Can we talk for a minute about what a big fat phony I am? Sometimes, if you follow me on social media, you’ll see me say something like “Yay! Spring’s on the way!” And the other day I went to the dentist, and just as the hygienist was about to shove an instrument in my mouth she asked if I was excited for spring. “Yup!” I responded. What else could I say? And I do this all the freaking time guys, because most people are super excited about warmer weather being on the way. But I’m kind of…not. I love the snow, and my fireplace, and the Christmas tree (it’s going down this weekend, I swear). I’m not excited about humidity, doing my taxes, and losing an hour of sleep over daylight savings (oh hey, good morning!).
But I can’t really talk about it, because see: I sound like a old grump.
So sometimes I pretend to be more enthusiastic about spring (and then summer) than I really am.
And sometimes I find things to be enthusiastic about. Like berries!
Okay, so berry season is a ways away at this point, but I need to psych myself up as much as I can, and they are available if not at peak, which probably explains my recent chia jam kick. The nice think about chia jam is that the berries don’t have to be perfect for the jam to turn out great.
I made these bars to cheer me up one weird 70° afternoon in the middle of February, and they worked! These babies were very delicious, very easy, and tasted like all that’s good and right about spring and summer. The crust is a lot like shortbread, but better because it’s made with almond butter and oats. The filling is just as sweet as I like it, which is not too sweet.

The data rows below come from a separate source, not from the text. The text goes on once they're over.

Tetragonal LaZn3Si from first principles

This crystal was built from LaPd3Si (P4mm; itself a constructed crystal) by replacing Pd by Zn.

Method
The geometry is from r2SCAN (our DFT code, 500 eV cutoff) under symmetry constraints. Values from PBEsol (our DFT code) follow a separate relaxation.

Computing times, on virtual CPUs of a shared AMD EPYC server
Method | k-points | One run
r2SCAN (our DFT code) | 10×10×7 | 55 s on 1 CPU
PBEsol (our DFT code) | 10×10×7 | 36 s on 1 CPU
revTPSS (VASP) | 10×10×7 | not given
HSE06 (our DFT code) | 8×8×6 | 52 s on 4 CPUs
One run is the wall time to compute the 5-atom cell from scratch, at fixed geometry with those k-points, plus any analysis of its bands, orbitals and charges, which differs between methods.

The plasma energy is the unscreened one, from the bands' slopes on the Fermi surface, which was sampled on a fine grid of its own, and not on the k-mesh. It is not the plasmon's energy, which is shifted by transitions between bands. Among metals that have been measured, Drude fits to optical data mostly come within 10% of such values for simple and noble metals. They are up to about 40% lower for transition metals and their compounds, and lower still for strongly correlated ones. The mean over directions is a root mean square. The resistivity is only the part that phonons cause in a perfect, ordered crystal, by the Boltzmann equation with harmonic phonons and no thermal expansion. In tests, half of 74 compounds measured 1.1 to 2 times r2SCAN's value, or 1.2 to 2.1 times PBEsol's, in part from their defects. A quarter measured more, carbides often several times as much, and a few about a third less than was computed. The mean over directions is the inverse of the mean conductivity, and is near a polycrystal's value.

Structure
The crystal is tetragonal (P4mm). Its primitive cell in POSCAR format:
LaZn3Si
1.0
4.1496 0 0
0 4.1496 0
0 0 5.4537
Si Zn La
1 3 1
Direct
0.5 0.5 0.7427
0.5 0.5 0.1955
0.5 0 0.4685
0 0.5 0.4685
0 0 0.9609

Properties
Formation energy (eV/atom): r2SCAN gives −0.433, PBEsol gives −0.420
Volume per atom (Å³): r2SCAN gives 18.78, PBEsol gives 18.24
Resistivity from phonons at 300 K (mean over directions), in μΩ cm: r2SCAN gives 31.5, PBEsol gives 26.0
Drude plasma energy (mean over directions), in eV: r2SCAN gives 4.25, PBEsol gives 4.18

It has no band gap in r2SCAN, and the states at the Fermi level are mainly La d and Zn p. It has none in HSE06 either.

Stability
At 0 K, r2SCAN finds no imaginary vibration in a supercell of 90 atoms.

Crystal record: ZnIn2GeO6 (P-6m2)

This crystal was modelled from ZnIn2SnO6 (P-6m2; itself made from ScGaO3 by substitution) by replacing Sn by Ge.

Structure relaxed by PBE in a DFT program. Relaxed separately: the machine-learned potential MACE-MPA-0 and r2SCAN.

Computing times, on virtual CPUs of a shared Intel Xeon (Granite Rapids) server
Method | k-points | One run
PBE | 11×11×3 | 57 s on 1 CPU
r2SCAN | 11×11×3 | 49 s on 1 CPU
PBE0 | 6×6×2 | 3.1 min on 2 CPUs
MACE-MPA-0 | n/a | under 1 s on 1 CPU
One run is the wall time to compute the 10-atom cell from scratch, at fixed geometry with those k-points, plus any analysis of its bands, orbitals and charges, which differs between methods.

A machine-learned potential finds that this structure, once disturbed, distorts and gains at least 20 meV per atom.

The crystal is hexagonal (P-6m2). Its primitive cell in extended XYZ format, in Å:
10
Lattice="3.4237 0 0 -1.7119 2.965 0 0 0 12.2936" pbc="T T T"
O 1.712 0.988 3.883
O 0 0 6.147
O 1.712 0.988 8.411
O 0 0 0
O 0 1.977 10.486
O 0 1.977 1.808
Zn 1.712 0.988 6.147
In 0 0 3.135
In 0 0 9.158
Ge 0 1.977 0

Zn has 5 O at 1.98 to 2.26 Å; In has 6 O at 2.11 to 2.38 Å; Ge has 5 O at 1.81 to 1.98 Å.

Property | PBE | MACE-MPA-0 | r2SCAN
Formation energy (eV/atom) | −1.397 | −1.581 | −1.633
Volume per atom (Å³) | 12.48 | 12.50 | 11.93
Bulk modulus (GPa) | 124 | 113 | n/a
Shear modulus (GPa) | 40 | 40 | n/a
Highest TO phonon at Γ (cm⁻¹) | 708 | 727 | n/a

It has no band gap in PBE.

At 0 K, PBE finds no imaginary vibration at the zone centre, though MACE-MPA-0 finds it unstable, with imaginary vibration in a supercell of 40 atoms (down to 90i cm⁻¹).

All in all, these guys were delicious, and I plan on keeping a stash available to elevate my mood until September rolls back around.
Almond Butter Raspberry Chia Jam Bars
For the Raspberry Chia Jam Filling
- 12 ounces about 2 cups fresh raspberries
- 3 tablespoons maple syrup
- 1 teaspoon lemon juice
- 2 tablespoons chia seeds
For the Base/Crumble Topping
- 1 1/2 cups oat flour, you can make this by grinding rolled oats in the food processor
- 1/2 cup rolled oats
- 1/3 cup coconut sugar, or another vegan granulated sugar
- 1 teaspoon ground cinnamon
- 1/2 teaspoon baking powder
- 1/4 teaspoon salt
- 1/3 cup creamy almond butter
- 1/4 cup melted coconut oil
- First, make the raspberry chia jam filling. Place the raspberries, maple syrup, and lemon juice into a small saucepan and place over medium heat. Bring the mixture to a simmer, then lower the heat and allow to simmer until the berries begin to soften, about 5 minutes. Mash the berries with the back of a spoon and stir in the chia seeds. Continue simmering for about 10 minutes, stirring occasionally.

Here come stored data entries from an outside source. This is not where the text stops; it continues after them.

Crystal record: MoCr5AlGa (Pmm2)

This crystal was modelled from MoCr5Ga2 (P-4m2) by making a 1 + 1 superlattice of Ga and Al (001) planes.

Method
Structure relaxed by r2SCAN in the program VASP. Relaxed separately: PBEsol (VASP) and the machine-learned potential MACE-MPA-0.

Computing times, on virtual CPUs of a shared Intel Xeon server
Method | k-points | One run
r2SCAN (VASP) | 8×8×8 | not given
r2SCAN (GPAW) | 8×8×8 | 5.4 min on 8 CPUs
PBEsol (VASP) | 8×8×8 | not given
LAK (VASP) | 8×8×8 | not given
TM (VASP) | 8×8×8 | not given
MACE-MPA-0 | n/a | under 1 s on 1 CPU
One run is the wall time to compute the 8-atom cell from scratch, at fixed geometry with those k-points, plus any analysis of its bands, orbitals and charges, which differs between methods.

The properties listed below are for a state with no moment on Cr. The density of states is a broadened average over interpolated bands, and can be 20% or more from the value at the Fermi level itself. The k-mesh alone can make changes of about 3% in the density of states, so its trend here is hardly resolved.

Properties
Method | Formation energy (eV/atom) | Volume per atom (Å³) | Bulk modulus (GPa) | Density of states within 0.4 eV of E_F (states/eV per atom)
r2SCAN | 0.115 | 12.40 | n/a | 0.64
PBEsol | −0.071 | 12.28 | n/a | 0.66
MACE-MPA-0 | −0.025 | 12.81 | 180 | n/a

It has no band gap in r2SCAN, and the states at the Fermi level are mainly Cr d.

Stability
At 0 K, MACE-MPA-0 finds no imaginary vibration in a supercell of 64 atoms. In r2SCAN it is unstable against its elements.

Structure
data_MoCr5AlGa
_symmetry_space_group_name_H-M 'Pmm2'
_symmetry_Int_Tables_number 25
_cell_length_a 4.615
_cell_length_b 4.618
_cell_length_c 4.655
_cell_angle_alpha 90
_cell_angle_beta 90
_cell_angle_gamma 90
loop_
_atom_site_label
_atom_site_fract_x
_atom_site_fract_y
_atom_site_fract_z
Cr1 0 0 0.4999
Cr2 0.5 0.2542 0.7559
Cr3 0.2571 0.5 0.2441
Al1 0.5 0 0.2645
Ga1 0 0.5 0.7347
Mo1 0 0 0.0008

- Remove the saucepan from the heat and allow to sit while you prepare the base/crumble topping. The jam will continue to thicken as it cools.
- Preheat the oven to 350°. Lightly oil the bottom of a 9 x 9 inch square baking pan.
- In a large mixing bowl, stir together all of the ingredients for the base/crumble topping, until everything is uniformly blended. Dig in with your hands if you need to.
- Place about 2/3 of the base/crumble topping mixture into the bottom of the prepared baking pan to create the base. Press very firmly to uniformly coat the bottom of the pan. Spread the chia jam over the base, then crumble the remaining base/crumble topping mixture over the jam.
- Bake for about 30 minutes, until the crumble topping begins to brown.
- Remove from the oven and transfer the pan to a cooling rack. Allow to cool completely before cutting into squares.
This recipe can be made gluten-free by using certified gluten-free oats and oat flour.